## Work to be completed
Using the text about the Frida Kahlo retrospective, explain in one or two sentences why the images in the hall "poetry of pain" are discomforting and why the rare lithograph there shows accurate knowledge of anatomy.

The retrospective contains 35 artworks (26 paintings and 9 drawings). It is divided into five chapters, preceded by an introductory timeline of the artist’s major life events and followed by a section showcasing Kahlo’s effect on pop culture and the work of four contemporary Hungarian artists. The first hall ‘developing as a painter’ exhibits some of the early paintings, showing Kahlo’s style which was impacted by Italian renaissance. In addition, this hall shows the stylistic shift to more folkloric painting, encouraged by her lover and mentor Diego Rivera, as embodied by an intimate portrait of an indigenous Mexican girl. Following this chapter is a red painted hall, ‘poetry of pain’ that haunts the viewer with the discomforting images Frida Kahlo created, fueled by her suffering due to her injuries and miscarriages. This section contains a rare lithograph that showcases Kahlo’s accurate knowledge of anatomy, because of her earlier aspirations of becoming a physician. Furthermore, this hall contains a rare circular painting the artist completed the year she died.

 

The third and fourth chapters focus on Frida Kahlo’s lesser-known still life paintings, their symbolism and her relationship to Mexico as a collector of folkloric works and as an activist. Lastly, the fifth chapter depicts Kahlo’s love life with her husband and lifelong lover, Diego Rivera, and some of her paramours. The gray walls contrast with the colorful collage made of excerpts from her diary – perhaps a metaphor of her complicated story with Rivera.

 

Whether it is Frida Kahlo’s work, personal life or influence on contemporary culture and art you are interested in, this exhibition is for you. With an excellently chosen collection, including her trademark self-portraits, less famous still lifes and sketches, accompanied by personal photos, quotes and excerpts from her diaries, the exhibition will engage you with the artist, her life and her culture.

## Provided material

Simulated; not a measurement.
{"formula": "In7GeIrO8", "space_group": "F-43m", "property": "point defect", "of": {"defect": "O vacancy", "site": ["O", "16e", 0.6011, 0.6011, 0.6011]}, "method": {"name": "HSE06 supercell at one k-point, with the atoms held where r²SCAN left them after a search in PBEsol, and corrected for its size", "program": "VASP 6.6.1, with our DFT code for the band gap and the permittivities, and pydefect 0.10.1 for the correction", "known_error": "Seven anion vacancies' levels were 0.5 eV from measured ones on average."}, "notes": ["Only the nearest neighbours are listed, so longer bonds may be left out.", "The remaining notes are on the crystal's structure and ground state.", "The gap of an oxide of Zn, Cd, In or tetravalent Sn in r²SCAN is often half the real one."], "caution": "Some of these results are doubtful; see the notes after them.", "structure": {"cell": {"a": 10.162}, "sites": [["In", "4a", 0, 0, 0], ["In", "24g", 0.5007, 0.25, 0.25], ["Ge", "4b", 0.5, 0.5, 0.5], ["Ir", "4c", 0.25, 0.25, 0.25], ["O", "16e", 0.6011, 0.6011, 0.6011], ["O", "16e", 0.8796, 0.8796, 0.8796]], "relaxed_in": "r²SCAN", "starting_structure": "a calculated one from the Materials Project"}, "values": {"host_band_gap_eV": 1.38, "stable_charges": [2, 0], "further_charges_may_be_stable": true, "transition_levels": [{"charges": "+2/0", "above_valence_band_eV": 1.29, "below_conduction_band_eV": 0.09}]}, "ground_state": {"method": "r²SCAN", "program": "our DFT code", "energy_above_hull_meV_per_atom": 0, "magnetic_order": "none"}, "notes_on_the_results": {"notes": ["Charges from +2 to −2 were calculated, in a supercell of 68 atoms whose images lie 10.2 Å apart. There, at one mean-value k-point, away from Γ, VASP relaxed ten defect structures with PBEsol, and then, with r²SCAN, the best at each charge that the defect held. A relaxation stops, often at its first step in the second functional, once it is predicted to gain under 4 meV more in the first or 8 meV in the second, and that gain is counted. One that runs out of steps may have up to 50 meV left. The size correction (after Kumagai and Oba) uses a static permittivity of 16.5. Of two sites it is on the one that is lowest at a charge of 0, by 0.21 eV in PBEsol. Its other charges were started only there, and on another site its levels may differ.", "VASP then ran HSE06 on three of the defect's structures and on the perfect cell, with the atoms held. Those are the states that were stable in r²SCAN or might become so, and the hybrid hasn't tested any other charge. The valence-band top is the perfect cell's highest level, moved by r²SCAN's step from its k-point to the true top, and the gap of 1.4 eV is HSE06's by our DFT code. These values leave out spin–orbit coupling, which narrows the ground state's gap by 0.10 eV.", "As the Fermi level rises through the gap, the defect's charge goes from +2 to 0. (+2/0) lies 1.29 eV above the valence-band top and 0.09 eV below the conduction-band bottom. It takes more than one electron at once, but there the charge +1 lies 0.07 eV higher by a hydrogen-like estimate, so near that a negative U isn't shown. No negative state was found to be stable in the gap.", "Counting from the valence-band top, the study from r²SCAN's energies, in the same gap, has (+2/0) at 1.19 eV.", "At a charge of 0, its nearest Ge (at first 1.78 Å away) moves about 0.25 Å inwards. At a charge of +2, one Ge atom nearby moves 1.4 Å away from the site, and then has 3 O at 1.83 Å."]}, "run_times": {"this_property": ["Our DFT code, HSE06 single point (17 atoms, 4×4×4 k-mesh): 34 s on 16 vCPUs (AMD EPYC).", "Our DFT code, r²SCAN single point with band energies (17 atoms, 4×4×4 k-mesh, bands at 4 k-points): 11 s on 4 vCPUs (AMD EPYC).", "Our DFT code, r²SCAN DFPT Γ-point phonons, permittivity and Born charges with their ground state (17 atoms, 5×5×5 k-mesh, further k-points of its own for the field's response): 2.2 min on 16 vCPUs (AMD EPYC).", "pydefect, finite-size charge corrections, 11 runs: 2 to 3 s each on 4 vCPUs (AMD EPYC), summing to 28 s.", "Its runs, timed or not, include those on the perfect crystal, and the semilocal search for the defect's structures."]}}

## Your response
The discomforting images were fueled by Kahlo's suffering due to her injuries and miscarriages. The lithograph shows accurate knowledge of anatomy because she had earlier aspired to become a physician.